Bloomberg reports that sources familiar with the matter have confirmed that Cleveland-Cliffs, America’s biggest automotive steel supplier, has signed a 3-year, fixed-price contract with multiple U.S.-based automakers, including GM. This is an unusually long term for such a contract, which typically lasts one year.
The 3-year contract represents a hedge for both the supplier and the automakers. Cleveland-Cliffs is capitalizing on the Trump administration’s steel tariffs, making domestic steel more desirable, and the automakers are hedging against potential inflation by locking in a fixed price for three years.
President Donald Trump imposed a 25 percent tariff on imported steel in March and increased it to 50 percent in June. The intention is to bolster domestic steel production, incentivize companies like automakers to use American steel, and increase federal revenues. However, some economists argue that tariffs slow economic growth and raise prices for consumers.

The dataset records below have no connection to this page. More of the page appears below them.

A fitted model's guesses for real and hypothetical materials (not first-principles results):

According to ML-r²SCAN, O3 Rh1 Sb1 [R3c, No. 161] has a m_h of 2.1 m_e. At the ML-r²SCAN+rVV10 level, amorphous Sb17Ge12Se71 (remark: a learned potential made the glass) shows a Young's modulus of 16 GPa. According to ML-HSE06 on a learned potential's paths, Sr vacancy hopping in Nb2 O10 Sr2 Te1 [Pbca, No. 61] (ion charge: 2, path: the easiest) has a migration energy ΔE_m of 1.6 eV. At the ML-r²SCAN level, Co4 Mn2 Ni14 W1 [P2/m, No. 10] shows a predicted VBM–CBM gap of 0.0 eV. At the ML-r²SCAN level, Hf3 N1 Si1(1 3 0) surface [Cmcm, No. 63] shows a r²SCAN adsorption energy of H of -1.5 eV. At the ML-r²SCAN level, a film of Tm on ZnO(10-10) shows an interface energy per unit area of -7.1 J/m^2. At the ML-r²SCAN level, Ag1 O4 Sc2 [I4/mmm, No. 139] shows a predicted VBM–CBM gap of 0.0 eV. At the ML-r²SCAN level, Ir2 Sn1 Te1 Ti2 [I-42d, No. 122] shows a m_h of 1.0 m_e. According to ML-r²SCAN+rVV10, Ru(0001) on ZnO(10−10) (wurtzite structure) (remark: this method failed a lab check) has a W_sep of 1.9 J/m^2. At the ML-r²SCAN level, La3 O12 Ta1 V2(1 1 1) surface [C2/c, No. 15] shows an ionization energy of 6.8 eV. According to ML-r²SCAN, In2 Ir6 Mg15 Mn2 Sc2 [R3m, No. 160] has a predicted VBM–CBM gap of 0.0 eV. According to ML-r²SCAN+rVV10, YGe3(010) [Cmcm]/InGaZnO4(11-20) [R3m] (remark: this method failed a lab check) has a W_sep of 2.4 J/m^2. According to ML-HSE, Ga on Ge's site in Zn2Ge2As3P [C2] (remark: further charges may be stable) has a trap level E_t − E_v (0/−1) of 0.0 eV. According to ML-r²SCAN+rVV10, Se0.61Te0.34In0.05 glass (remark: a learned potential made the glass) has a formation energy per atom (E_form) of 0.0 eV/atom. According to ML-r²SCAN, Sc3 Se2 Sn1(0 0 1) surface [Immm, No. 71] has a workfunction of 3.3 eV. According to ML-r²SCAN, the (101) surface of Ac2UAs2N2 [C2/m] (from the bulk band edges) has an ionization energy of 3.9 eV.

# Approximate values from a learned model for possibly hypothetical materials

formula & symmetry & method & result \\
\hline
NNd$_{3}$Pb & Pm$\bar{3}$m & ML-r2SCAN, quasi-harmonic to first order & r²SCAN orientation-averaged coefficient of linear thermal expansion at room temperature 10.2 ×10⁻⁶ K⁻¹ \\
AuGaO$_{4}$Zr & Cm & ML-r²SCAN & α$_{V}$/3 at room temperature 4.8 ×10⁻⁶ K⁻¹ \\
C$_{4}$MoTi$_{3}$ & R$\bar{3}$m & ML-r2SCAN, quasi-harmonic to first order & r²SCAN orientation-averaged coefficient of linear thermal expansion at room temperature 6.3 ×10⁻⁶ K⁻¹ \\
FeCoGe4 & P2/m & ML-r2SCAN, quasi-harmonic to first order & r²SCAN orientation-averaged coefficient of linear thermal expansion at room temperature 11.3 ×10⁻⁶ K⁻¹ \\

crystal  symmetry  case  method  remark  result
Rb<sub>2</sub>PtC<sub>2</sub>(10-10) on top of SiGe(110)  -  -  ML-r2SCAN+rVV10 with HSE06 band edges  -  ΔE<sub>v</sub> (Rb<sub>2</sub>PtC<sub>2</sub> relative to SiGe) 0.17 eV
Co(OH)<sub>2</sub>·H<sub>2</sub>O  P31c  -  ML-r2SCAN  -  static k value 6.21
InGa2AlO6  C2/c  interstitial H  an ML model of the study of a defect (r2SCAN, against HSE06's band edges)  further charges may be stable  energy of formation of the defect with the Fermi energy at the gap centre, in the growth limit that favours it 0.07 eV
Ag<sub>2</sub>In<sub>2</sub>Mg<sub>2</sub>Y<sub>2</sub>Sr<sub>3</sub>  Cm  -  ML-r2SCAN  -  shear modulus G 19.5 GPa
rock salt-structured ZrN(001)/Sr(111) interface  -  -  ML-r2SCAN+rVV10  this method failed a lab check  interfacial work of separation 1.06 J/m²
cubic perovskite-structured SrVO<sub>3</sub>(110)/K(110) interface  -  -  ML-r2SCAN+rVV10  this method failed a lab check  interfacial work of separation 0.87 J/m²
Pnma Ni2Si(100) on F-43m BeTe(110)  -  -  ML-r2SCAN+rVV10 with HSE06 band edges  this method failed a lab check  Schottky barrier to the conduction band 1.55 eV
Cu<sub>2</sub>Ni<sub>3</sub>Y  P6/mmm  (21-32) facet  ML-r2SCAN  -  E<sub>vac</sub> − E<sub>F</sub> 4.06 eV
two-layer TaITe<sub>3</sub>  -  -  ML-r2SCAN+rVV10  this method failed a lab check  work of adhesion 0.291 J/m²
HgTl<sub>2</sub>Br<sub>8</sub>  C2/m  -  ML-r2SCAN+rVV10  -  incompressibility 14.5 GPa
α-In<sub>2</sub>Se<sub>3</sub> monolayer (octahedral In down) in contact with NiSi<sub>2</sub>(111)  -  -  ML-r2SCAN+rVV10 with HSE06 band edges  this method failed a lab check  Schottky barrier to the conduction band -0.44 eV
GaSb(110)/AuSn interface  -  -  ML-r2SCAN  -  interfacial energy per unit area (γ<sub>int</sub>) 0.49 J/m²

Many expected Trump’s tariffs to dramatically increase car prices, but those fears haven’t materialized beyond small increases typical of regular inflation with model year changeovers. As 2026-model-year vehicles start to come out in the second half of 2025, most price increases have been modest for both domestically and internationally produced vehicles. This new deal with Cleveland-Cliffs and U.S. automakers could help ensure continued stability for new car prices over the next three years.